§ **PROMPT**: Starting at the line containing "N 9.759 10.34 16.439" and ending at the line containing "Al 2.95 7.477 18.009", print every line of the material below exactly, both ends included, and stop there.

§ **MATERIAL FOR THIS TASK**:
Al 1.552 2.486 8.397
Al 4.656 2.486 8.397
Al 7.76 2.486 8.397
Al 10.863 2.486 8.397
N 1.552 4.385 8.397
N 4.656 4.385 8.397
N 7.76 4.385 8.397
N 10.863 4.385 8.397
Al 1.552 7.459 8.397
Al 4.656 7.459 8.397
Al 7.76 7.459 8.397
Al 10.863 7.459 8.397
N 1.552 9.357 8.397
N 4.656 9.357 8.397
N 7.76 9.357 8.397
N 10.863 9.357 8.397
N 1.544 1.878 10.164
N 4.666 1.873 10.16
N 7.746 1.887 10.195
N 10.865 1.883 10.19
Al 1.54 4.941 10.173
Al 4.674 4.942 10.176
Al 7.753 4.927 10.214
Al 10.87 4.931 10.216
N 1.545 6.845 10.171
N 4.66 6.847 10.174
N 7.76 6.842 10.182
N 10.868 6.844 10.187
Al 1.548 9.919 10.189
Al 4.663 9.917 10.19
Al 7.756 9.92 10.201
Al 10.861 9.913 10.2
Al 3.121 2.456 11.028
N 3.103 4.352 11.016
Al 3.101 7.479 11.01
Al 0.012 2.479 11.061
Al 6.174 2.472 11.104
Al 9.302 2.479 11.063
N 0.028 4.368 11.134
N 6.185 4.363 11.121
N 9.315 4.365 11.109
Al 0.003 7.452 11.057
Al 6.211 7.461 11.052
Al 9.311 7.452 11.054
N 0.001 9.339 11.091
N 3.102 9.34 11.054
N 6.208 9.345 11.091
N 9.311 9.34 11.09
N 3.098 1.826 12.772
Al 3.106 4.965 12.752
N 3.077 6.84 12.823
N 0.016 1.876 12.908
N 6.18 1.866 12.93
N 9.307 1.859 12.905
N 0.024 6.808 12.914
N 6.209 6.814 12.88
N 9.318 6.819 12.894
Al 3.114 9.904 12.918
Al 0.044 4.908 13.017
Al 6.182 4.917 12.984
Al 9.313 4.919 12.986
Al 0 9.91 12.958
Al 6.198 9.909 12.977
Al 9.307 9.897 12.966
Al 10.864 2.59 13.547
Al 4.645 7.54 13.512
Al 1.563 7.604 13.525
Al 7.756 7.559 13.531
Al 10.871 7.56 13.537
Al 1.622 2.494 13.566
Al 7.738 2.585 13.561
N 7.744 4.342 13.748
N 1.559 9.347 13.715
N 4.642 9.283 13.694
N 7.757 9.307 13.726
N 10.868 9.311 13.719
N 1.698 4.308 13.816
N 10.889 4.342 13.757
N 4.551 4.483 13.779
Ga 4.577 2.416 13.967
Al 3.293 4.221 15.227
==
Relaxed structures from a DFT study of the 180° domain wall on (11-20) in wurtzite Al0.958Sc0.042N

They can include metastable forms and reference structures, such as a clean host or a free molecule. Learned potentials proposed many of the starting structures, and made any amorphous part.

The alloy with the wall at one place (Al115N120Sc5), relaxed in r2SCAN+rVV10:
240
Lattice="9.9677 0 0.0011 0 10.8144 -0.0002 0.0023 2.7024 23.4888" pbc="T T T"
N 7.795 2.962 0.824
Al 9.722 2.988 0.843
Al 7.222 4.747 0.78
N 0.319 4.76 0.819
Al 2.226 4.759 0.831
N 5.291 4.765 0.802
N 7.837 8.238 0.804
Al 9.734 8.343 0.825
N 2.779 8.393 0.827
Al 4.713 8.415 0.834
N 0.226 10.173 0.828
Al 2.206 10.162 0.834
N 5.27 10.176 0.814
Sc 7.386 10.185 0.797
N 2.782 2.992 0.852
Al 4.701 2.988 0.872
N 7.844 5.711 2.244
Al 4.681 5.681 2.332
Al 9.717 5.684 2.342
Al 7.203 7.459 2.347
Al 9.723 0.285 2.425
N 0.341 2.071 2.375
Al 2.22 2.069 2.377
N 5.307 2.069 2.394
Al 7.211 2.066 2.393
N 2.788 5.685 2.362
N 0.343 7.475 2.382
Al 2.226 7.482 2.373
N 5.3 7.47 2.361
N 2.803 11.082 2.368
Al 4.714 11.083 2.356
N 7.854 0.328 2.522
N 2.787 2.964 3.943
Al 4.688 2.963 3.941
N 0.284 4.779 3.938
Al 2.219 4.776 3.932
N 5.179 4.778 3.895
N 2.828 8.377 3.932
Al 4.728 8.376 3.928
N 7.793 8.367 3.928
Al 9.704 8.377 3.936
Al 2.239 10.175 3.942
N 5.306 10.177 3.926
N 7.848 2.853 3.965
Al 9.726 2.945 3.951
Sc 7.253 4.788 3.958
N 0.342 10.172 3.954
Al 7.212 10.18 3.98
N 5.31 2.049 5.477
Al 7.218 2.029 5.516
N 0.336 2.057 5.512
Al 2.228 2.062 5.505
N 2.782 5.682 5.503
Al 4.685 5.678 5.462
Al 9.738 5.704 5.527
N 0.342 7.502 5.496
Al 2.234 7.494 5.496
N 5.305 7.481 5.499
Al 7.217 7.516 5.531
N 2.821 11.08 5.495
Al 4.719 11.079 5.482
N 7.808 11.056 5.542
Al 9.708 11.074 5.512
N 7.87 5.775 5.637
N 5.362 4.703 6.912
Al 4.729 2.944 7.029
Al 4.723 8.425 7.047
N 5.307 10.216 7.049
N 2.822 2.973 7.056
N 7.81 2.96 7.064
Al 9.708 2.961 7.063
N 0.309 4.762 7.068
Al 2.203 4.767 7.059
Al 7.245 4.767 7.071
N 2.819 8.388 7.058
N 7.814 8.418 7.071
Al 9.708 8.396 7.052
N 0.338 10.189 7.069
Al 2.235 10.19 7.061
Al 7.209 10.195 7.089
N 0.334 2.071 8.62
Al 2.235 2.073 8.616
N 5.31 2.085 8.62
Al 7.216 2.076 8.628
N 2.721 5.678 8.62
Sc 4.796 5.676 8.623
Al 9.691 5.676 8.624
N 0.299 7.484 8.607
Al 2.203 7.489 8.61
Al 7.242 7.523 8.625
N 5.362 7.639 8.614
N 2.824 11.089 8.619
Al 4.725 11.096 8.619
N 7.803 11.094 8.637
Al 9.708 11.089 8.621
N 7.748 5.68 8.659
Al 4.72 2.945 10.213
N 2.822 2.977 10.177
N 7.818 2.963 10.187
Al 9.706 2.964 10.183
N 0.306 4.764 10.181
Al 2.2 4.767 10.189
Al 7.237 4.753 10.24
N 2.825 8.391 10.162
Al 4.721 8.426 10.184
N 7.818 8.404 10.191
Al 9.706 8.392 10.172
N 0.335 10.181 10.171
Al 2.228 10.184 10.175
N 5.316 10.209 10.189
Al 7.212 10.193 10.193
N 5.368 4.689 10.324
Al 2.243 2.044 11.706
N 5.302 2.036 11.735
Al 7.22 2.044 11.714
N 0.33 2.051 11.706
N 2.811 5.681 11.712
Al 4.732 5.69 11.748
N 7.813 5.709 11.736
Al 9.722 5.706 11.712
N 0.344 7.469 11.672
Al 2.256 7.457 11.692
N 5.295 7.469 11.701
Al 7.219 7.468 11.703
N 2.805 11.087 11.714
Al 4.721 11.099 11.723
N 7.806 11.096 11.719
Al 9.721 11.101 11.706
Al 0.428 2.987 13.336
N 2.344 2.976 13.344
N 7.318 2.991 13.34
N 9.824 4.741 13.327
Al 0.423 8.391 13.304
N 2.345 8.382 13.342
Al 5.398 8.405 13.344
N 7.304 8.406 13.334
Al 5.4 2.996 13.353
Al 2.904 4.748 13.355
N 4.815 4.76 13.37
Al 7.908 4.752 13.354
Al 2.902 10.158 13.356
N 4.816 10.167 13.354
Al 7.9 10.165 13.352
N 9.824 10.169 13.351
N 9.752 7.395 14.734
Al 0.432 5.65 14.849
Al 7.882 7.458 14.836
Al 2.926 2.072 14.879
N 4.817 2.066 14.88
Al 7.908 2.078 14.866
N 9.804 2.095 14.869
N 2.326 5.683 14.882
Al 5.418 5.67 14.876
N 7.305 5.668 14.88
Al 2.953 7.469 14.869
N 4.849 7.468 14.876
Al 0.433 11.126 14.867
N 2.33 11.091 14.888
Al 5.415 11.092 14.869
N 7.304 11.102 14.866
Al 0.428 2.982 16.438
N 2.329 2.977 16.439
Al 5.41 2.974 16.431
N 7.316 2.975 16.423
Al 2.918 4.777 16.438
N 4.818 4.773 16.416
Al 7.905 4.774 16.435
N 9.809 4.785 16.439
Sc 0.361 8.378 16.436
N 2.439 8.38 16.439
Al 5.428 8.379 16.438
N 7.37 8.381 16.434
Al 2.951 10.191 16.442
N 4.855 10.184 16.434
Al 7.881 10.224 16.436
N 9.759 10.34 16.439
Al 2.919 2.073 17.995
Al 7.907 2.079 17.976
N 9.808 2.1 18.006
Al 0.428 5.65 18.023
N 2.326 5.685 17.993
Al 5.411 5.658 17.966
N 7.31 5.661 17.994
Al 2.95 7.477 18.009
--
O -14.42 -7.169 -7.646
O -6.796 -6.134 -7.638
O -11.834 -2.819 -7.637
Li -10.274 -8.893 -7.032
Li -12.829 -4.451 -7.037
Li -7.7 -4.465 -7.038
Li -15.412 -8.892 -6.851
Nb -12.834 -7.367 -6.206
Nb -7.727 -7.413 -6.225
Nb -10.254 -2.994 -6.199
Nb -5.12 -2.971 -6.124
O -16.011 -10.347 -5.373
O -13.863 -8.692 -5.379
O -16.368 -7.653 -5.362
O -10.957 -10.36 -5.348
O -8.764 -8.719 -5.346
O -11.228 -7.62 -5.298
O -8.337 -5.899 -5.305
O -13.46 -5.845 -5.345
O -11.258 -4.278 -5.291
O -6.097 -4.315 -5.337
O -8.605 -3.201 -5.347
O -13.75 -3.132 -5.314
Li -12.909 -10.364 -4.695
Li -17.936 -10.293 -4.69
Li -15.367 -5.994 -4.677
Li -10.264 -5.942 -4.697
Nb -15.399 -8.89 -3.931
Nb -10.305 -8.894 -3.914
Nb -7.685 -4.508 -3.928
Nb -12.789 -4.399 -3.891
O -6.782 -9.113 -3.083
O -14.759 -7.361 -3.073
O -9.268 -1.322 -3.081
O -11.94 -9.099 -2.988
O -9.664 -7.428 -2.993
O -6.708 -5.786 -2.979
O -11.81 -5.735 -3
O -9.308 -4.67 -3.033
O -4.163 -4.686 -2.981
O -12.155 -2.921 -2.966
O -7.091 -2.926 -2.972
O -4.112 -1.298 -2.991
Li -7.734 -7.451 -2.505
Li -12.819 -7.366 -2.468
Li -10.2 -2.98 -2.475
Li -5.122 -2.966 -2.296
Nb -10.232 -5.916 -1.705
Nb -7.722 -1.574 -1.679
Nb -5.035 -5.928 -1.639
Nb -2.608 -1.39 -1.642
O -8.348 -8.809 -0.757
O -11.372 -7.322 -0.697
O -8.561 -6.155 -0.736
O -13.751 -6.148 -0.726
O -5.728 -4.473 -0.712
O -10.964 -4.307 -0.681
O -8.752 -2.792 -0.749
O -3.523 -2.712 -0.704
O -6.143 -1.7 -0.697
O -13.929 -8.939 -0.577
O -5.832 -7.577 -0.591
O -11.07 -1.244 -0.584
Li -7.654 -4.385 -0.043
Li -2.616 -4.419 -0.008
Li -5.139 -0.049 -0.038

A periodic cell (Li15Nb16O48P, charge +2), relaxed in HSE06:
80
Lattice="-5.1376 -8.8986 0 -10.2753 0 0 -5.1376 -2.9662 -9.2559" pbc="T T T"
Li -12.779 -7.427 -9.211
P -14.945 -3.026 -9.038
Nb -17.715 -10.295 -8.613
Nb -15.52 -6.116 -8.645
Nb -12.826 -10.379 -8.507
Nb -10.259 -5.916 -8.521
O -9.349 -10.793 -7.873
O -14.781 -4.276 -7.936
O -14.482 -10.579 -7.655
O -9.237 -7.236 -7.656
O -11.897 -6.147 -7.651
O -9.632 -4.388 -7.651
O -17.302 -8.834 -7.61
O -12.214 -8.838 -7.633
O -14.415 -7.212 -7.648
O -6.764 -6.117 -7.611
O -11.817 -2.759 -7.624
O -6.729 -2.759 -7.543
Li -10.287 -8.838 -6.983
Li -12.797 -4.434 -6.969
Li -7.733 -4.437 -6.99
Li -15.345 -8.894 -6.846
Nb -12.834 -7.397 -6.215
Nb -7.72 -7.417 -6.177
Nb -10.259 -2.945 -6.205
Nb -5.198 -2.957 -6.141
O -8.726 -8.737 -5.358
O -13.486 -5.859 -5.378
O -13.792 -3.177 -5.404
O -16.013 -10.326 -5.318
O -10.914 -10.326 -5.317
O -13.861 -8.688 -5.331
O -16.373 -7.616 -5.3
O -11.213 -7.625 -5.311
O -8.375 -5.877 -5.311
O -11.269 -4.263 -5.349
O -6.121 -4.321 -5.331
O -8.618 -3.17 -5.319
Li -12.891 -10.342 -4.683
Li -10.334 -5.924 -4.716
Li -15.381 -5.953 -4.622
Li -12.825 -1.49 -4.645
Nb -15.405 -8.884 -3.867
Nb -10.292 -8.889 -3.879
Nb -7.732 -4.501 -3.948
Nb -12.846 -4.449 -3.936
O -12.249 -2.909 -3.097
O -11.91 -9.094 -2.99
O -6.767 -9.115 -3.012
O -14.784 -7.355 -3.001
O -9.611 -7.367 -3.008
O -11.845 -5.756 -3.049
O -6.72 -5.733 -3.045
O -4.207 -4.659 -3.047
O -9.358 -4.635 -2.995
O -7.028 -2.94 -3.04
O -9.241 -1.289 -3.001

§ **PROBLEM SOLUTION**:
N 9.759 10.34 16.439
Al 2.919 2.073 17.995
Al 7.907 2.079 17.976
N 9.808 2.1 18.006
Al 0.428 5.65 18.023
N 2.326 5.685 17.993
Al 5.411 5.658 17.966
N 7.31 5.661 17.994
Al 2.95 7.477 18.009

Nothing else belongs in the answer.